Applying a constraint in the calculus of variations

Philip Koeck · Jan 11, 2019

I have an analytical function F of the discrete variables n_i, which are natural numbers. I also know that the sum of all n_i is constant and equal to N.
N also appears explicitly in F, but F is not a function of N. F exists in a coordinate system given by the n_i only.
Should I carry out the variation as if N would vary when I vary any of the n_i and then apply the constant N as a constraint with a Lagrange multiplier or is it correct to leave out the variation of N with n_i from the beginning.
As an example you can look at: F = N + ∑g_i ln n_i
The g_i are just weights, which can be different for every i.

stevendaryl · Jan 11, 2019

Lagrange multipliers are explicitly for the sort of problem you're talking about. However, if the constraint is that ##\sum_j n_j = N##, then it leads to a boring result: ##\frac{\partial F}{\partial n_i} = \lambda## (where ##\lambda## is the lagrange multiplier, some constant).

However, if the ##n_j## are supposed to all be natural numbers, then taking partial derivatives isn't going to minimize ##F##, because the values of ##n_j## that minimize ##F## might not be natural numbers. I suppose you could use that answer as a starting place, and then search nearby for integer values that minimize ##F##?

Philip Koeck · Jan 11, 2019

Which of the following two solutions is correct?
1 + g_i/n_i - λ = 0
or g_i/n_i - λ = 0

stevendaryl · Jan 11, 2019

Philip Koeck said:

Which of the following two solutions is correct?
1 + g_i/n_i - λ = 0
or g_i/n_i - λ = 0

Since ##\lambda## isn't a fixed number, there is no difference which of those you use. They lead to the same answer for ##n_i##, once you eliminate ##\lambda##.

Philip Koeck · Jan 12, 2019

I'm still mystified.
Can we look at the actual problem instead? A bit more complicated, I'm afraid.

§ §

**WHAT IS REQUIRED:**
Answer these questions from the calculus of variations thread above.
1. What does Philip Koeck say the g_i are in the example?
2. According to stevendaryl, why won't taking partial derivatives minimize F if all the n_j must be natural numbers?
3. What must be eliminated for the two proposed solutions to give the same answer for n_i?

**DATASET SECTION:**
§ §

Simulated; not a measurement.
{"formula": "HgNO2", "space_group": "P2_1/c", "property": "orbital make-up of the electronic states", "method": {"name": "r²SCAN+rVV10, with Löwdin's projections of the states", "program": "our DFT code", "known_error": "In our tests on 61 crystals, our DFT code and VASP agreed within 0.05 eV on a centre and 1 point on a share nine times in ten, but another choice of orbitals often changes a share by 10 to 60% of itself, and typically moves a centre by 0.1 eV, or by 0.3 for an early metal's d and 0.7 for a metal's p."}, "notes": ["Our DFT code projects the states on free atoms' orbitals, made orthogonal by Löwdin's method, and our own script averages over energy, so counts and shares are approximate.", "A shell's centre is the mean energy of the middle 80% of its filled states, over all its element's atoms, and its marks are the means around their 10% and 90% points. Its count includes its share of the bonds, so a formally empty shell has one too.", "What a shell has below the lowest energy that is counted, as in the 2s bands of N, O and F, is left out, so its count can be short.", "Energies are from the valence-band top, and states are counted down to −12 eV, or −17 for Hg 5d. A shell may have gaps between its marks, so its centre is a mean and needn't be a level. Weight in a distant band can pull a mark far out, and the centre too.", "The shares of the highest filled and the lowest empty state are means over any states that are degenerate with them. Those within 0.3 eV can differ, since a flatter band nearby can outweigh that state.", "These states are calculated without spin–orbit coupling, which would split Hg 5d.", "The remaining notes are on the crystal's structure and ground state.", "In a crystal of molecules, the gap in r²SCAN+rVV10 was typically 35 to 45% narrower than by G₀W₀ in our tests."], "caution": "Some of these results are doubtful; see the notes after them.", "structure": {"cell": {"a": 4.144, "b": 10.736, "c": 6.094, "beta": 108.64}, "sites": [["Hg", "4e", 0.1505, 0.0844, 0.1447], ["N", "4e", 0.3143, 0.711, -0.0022], ["O", "4e", 0.2302, 0.6064, 0.0411], ["O", "4e", 0.3845, 0.2434, 0.3884]], "relaxed_in": "r²SCAN+rVV10", "starting_structure": "a calculated one from the Materials Project"}, "values": {"filled_shells": {"Hg 5d": {"electrons_per_atom": 9.9, "centre_eV": -5.34, "lower_mark_eV": -6.7, "upper_mark_eV": -4.5}, "N 2p": {"electrons_per_atom": 2.5, "centre_eV": -6.44, "lower_mark_eV": -8.1, "upper_mark_eV": -1.2}, "O 2p": {"electrons_per_atom": 4.5, "centre_eV": -4.55, "lower_mark_eV": -9.1, "upper_mark_eV": -1.0}}, "shares_within_0.3_eV_of_the_valence_band_top_percent": {"O 2p": 49, "N 2p": 16, "Hg 5d": 1, "the rest": 34}, "shares_within_0.3_eV_of_the_conduction_band_bottom_percent": {"O 2p": 41, "N 2p": 39, "Hg 5d": 2, "the rest": 18}, "shares_of_the_highest_filled_state_percent": {"O 2p": 46, "N 2p": 13, "Hg 5d": 1, "the rest": 40}, "shares_of_the_lowest_empty_state_percent": {"O 2p": 40, "N 2p": 33, "Hg 5d": 3, "the rest": 24}}, "ground_state": {"method": "r²SCAN+rVV10", "program": "our DFT code", "energy_above_hull_meV_per_atom": 147, "magnetic_order": "none"}, "notes_on_the_results": {"notes": ["The rest of the states lies in shells that aren't named, such as most elements' outer s, or in no orbital, as between the atoms. At the highest filled state it is so large that the named shells are a poor description. Most metals' empty p shells aren't projected on, so their neighbours' counts and shares take in part of that weight."]}, "run_times": {"this_property": ["Our DFT code, r²SCAN+rVV10 single point with density of states (16 atoms, 105 k-points, 840-point k-mesh for the density of states): 62 s on 16 vCPUs (Intel Xeon)."]}}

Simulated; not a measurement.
{"formula": "Cs2AgBiCl6", "space_group": "Fm-3m", "property": "the elastic constants, and the bulk, shear and Young's moduli", "method": {"name": "small strains, starting from the crystal as relaxed in rVV10", "program": "VASP 6.6.1", "run_in": "rVV10", "as_run": ["VASP strained the relaxed crystal, in rVV10."], "in_general": "The cell is strained slightly along each independent direction, its atoms are relaxed, and the elastic constants are read from the stresses, in the ground state's own method and magnetic order. The moduli are Hill's means for a dense polycrystal at 0 K. They say how a perfect crystal gives at first, and nothing of when it yields or breaks. Our DFT code, VASP or ABINIT gives the forces and stresses, and our own scripts fit the constants to them. Outside our DFT code they also relax the atoms, and they correct VASP's stress for its cutoff."}, "notes": ["VASP strained the relaxed crystal, in rVV10."], "structure": {"cell": {"a": 10.818}, "sites": [["Cs", "8c", 0.25, 0.25, 0.25], ["Ag", "4a", 0, 0, 0], ["Bi", "4b", 0.5, 0.5, 0.5], ["Cl", "24e", 0.248, 0, 0]], "relaxed_in": "rVV10", "starting_structure": "a measured one from the Crystallography Open Database"}, "values": {"bulk_modulus_in_GPa": 31, "shear_modulus_in_GPa": 10, "Young's_modulus_in_GPa": 28}, "notes_on_the_results": {"notes": ["Elastic constants in GPa (atoms relaxed under strains of about 1%): C₁₁ = 52.3, C₁₂ = 19.6, C₄₄ = 7.6.", "A polycrystal, by Hill's mean: bulk modulus 30.5 GPa, shear modulus 10.4 GPa, Young's modulus 28.0 GPa, Poisson's ratio 0.35."]}, "run_times": {"this_calculation": ["The learned potential PET-OMat, finite-difference Hessian to precondition DFT's relaxation, 3 runs (10 atoms): 10 to 13 s each on 4 vCPUs (AMD EPYC), summing to 34 s.", "VASP, rVV10 relaxation in a fixed cell for the elastic constants, 3 runs (10 atoms, 4×4×4 k-mesh): from 1.8 min (2 steps) to 4.2 min (3 steps) on 16 vCPUs (Intel Xeon), summing to 10 min.", "Together these used 2.7 vCPU-hours."]}}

§ §

**OUTPUT:**
1. They are weights, which can be different for every i.
2. The values of n_j that minimize F might not be natural numbers.
3. The Lagrange multiplier λ.